- _Task description_:
According to the article about The Doors of Stone, what is the name of the capital city of Vintas?

What to Expect from Patrick Rothfuss’s Book 3, The Doors of Stone
In some interviews, Rothfuss has reiterated his doubt on the size of the third novel being bigger than the previous in the trilogy. Initially, The Kingkiller Chronicle was written as an entire, whole book. He had to revise the manuscript to extract three books and create an arc with the first one. Now on the third novel, he insists some parts are perfect while others don’t fit so much in that qualification.
There are many speculations about what Patrick Rothfuss book 3 will be centered on. In a couple of places in the two novels of the trilogy, phrases such as ‘gate of stone’ and ‘Greystones’ are mentioned, and they give room for guesses.
For example, in The Name of The Wind, there is a mention of a configuration of greystones near Tarbean acting as a gate of stone. Also in the same novel, Kvothe dreams of a doorway comprising greystones. Does this suggest Kvothe will go on another adventure to somewhere beyond a gate of stone or are there things to discover hidden beneath a covering made from stone? We can only guess.
In The Wise Man’s Fear, the mysterious door within the University’s Archives is made of stone. Also in the same novel, the Felurian (leader of The Fae) states that lax who stole the moon is shut beyond the doors of stone. Here also, Bast swears upon the doors of stone. Many guesses are trying to point to what ‘The Doors of Stone’ will be all about but we don’t expect Patrick to leave it laying around obviously for us to pick. These may even be elements to subvert our expectations.
However, the story is expected to involve more traveling and show how Kvothe’s life became what it is now. In several interviews, Rothfuss has stated the novel will relate how Kvothe and Bast meet. We expect to know the meaning of El’the (the highest rank in the University) in The Doors of Stone. Kvothe will probably travel to Renere the capital city of Vintas.
Most especially, it is expected that Kvothe gets his revenge on the Chadrians. These are the creatures that led a bandit attack which caused the death of Kvothe’s parents. They’ve been in hiding ever since.
The Kingkiller Chronicle has so far alluded to certain things, leaving readers to pick meanings from wordplays and inference. Therefore, it won’t come as a surprise of the third and final volume of the Chronicle is in that way too.

- _Information supplied_:
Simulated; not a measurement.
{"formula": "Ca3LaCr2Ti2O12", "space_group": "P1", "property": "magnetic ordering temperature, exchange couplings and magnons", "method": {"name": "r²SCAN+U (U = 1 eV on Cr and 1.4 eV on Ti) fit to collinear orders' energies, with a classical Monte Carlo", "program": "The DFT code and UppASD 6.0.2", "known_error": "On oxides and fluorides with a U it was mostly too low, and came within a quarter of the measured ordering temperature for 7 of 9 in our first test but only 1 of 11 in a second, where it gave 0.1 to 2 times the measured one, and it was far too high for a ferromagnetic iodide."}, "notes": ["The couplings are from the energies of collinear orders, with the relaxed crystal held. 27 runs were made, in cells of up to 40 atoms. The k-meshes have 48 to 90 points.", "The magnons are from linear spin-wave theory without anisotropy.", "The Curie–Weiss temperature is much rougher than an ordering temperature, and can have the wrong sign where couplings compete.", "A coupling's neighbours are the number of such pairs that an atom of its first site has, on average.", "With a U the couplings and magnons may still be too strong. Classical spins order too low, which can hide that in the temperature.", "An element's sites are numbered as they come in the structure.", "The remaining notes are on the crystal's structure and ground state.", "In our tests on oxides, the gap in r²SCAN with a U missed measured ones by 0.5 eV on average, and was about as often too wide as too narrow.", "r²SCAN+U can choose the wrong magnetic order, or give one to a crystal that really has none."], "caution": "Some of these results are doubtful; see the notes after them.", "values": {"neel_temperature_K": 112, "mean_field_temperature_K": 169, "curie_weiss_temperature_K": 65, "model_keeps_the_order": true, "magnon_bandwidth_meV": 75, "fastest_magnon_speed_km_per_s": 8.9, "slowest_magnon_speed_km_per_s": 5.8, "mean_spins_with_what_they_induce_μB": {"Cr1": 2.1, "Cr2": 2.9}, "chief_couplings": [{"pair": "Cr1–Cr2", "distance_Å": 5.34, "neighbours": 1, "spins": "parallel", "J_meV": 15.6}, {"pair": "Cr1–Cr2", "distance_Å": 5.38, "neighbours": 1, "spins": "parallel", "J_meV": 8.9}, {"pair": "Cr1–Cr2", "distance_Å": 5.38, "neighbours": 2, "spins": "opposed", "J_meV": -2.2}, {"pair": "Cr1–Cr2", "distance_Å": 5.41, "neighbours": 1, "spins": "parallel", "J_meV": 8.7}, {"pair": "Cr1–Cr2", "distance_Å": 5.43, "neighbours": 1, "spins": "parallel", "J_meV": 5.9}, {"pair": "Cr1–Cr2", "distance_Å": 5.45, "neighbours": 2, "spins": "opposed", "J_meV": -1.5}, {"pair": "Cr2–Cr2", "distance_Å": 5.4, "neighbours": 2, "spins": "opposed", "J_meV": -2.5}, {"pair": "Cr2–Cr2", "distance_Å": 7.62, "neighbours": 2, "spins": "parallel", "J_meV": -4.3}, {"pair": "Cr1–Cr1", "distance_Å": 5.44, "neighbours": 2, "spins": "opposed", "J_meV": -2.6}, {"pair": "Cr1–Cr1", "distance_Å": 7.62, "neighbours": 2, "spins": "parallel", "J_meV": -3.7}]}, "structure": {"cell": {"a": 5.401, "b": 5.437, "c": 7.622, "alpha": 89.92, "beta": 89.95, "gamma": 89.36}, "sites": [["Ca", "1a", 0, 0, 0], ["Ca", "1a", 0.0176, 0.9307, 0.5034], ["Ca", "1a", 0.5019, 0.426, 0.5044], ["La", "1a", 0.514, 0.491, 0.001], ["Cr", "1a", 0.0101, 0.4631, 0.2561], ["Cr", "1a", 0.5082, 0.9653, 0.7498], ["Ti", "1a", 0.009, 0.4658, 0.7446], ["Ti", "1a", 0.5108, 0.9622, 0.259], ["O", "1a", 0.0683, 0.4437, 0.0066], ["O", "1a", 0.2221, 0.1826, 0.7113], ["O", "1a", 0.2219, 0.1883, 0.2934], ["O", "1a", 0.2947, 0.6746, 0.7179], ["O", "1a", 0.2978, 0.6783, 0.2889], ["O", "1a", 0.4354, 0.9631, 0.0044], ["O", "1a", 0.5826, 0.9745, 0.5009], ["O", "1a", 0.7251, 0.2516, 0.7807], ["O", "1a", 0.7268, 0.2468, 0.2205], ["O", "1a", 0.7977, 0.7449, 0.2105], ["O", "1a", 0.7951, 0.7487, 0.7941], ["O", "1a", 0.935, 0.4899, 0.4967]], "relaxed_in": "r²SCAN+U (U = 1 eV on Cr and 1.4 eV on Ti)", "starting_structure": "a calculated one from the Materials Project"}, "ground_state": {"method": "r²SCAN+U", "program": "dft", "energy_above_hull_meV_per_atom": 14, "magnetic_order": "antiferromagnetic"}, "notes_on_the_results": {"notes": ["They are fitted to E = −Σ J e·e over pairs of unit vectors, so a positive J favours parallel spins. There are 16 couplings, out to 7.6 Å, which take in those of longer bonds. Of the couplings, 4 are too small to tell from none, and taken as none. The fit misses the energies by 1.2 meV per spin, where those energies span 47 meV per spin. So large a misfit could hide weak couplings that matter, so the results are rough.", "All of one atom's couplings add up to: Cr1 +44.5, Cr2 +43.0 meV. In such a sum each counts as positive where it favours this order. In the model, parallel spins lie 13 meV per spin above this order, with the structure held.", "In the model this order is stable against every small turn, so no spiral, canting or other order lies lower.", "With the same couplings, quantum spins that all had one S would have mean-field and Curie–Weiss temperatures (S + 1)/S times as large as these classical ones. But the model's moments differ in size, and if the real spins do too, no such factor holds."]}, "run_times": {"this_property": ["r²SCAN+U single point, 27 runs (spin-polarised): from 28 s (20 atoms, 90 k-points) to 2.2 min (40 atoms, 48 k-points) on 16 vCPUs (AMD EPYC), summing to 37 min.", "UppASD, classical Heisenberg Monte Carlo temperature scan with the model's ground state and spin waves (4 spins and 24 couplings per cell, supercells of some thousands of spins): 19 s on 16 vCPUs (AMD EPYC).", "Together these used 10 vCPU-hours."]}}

- _Result below_:
Renere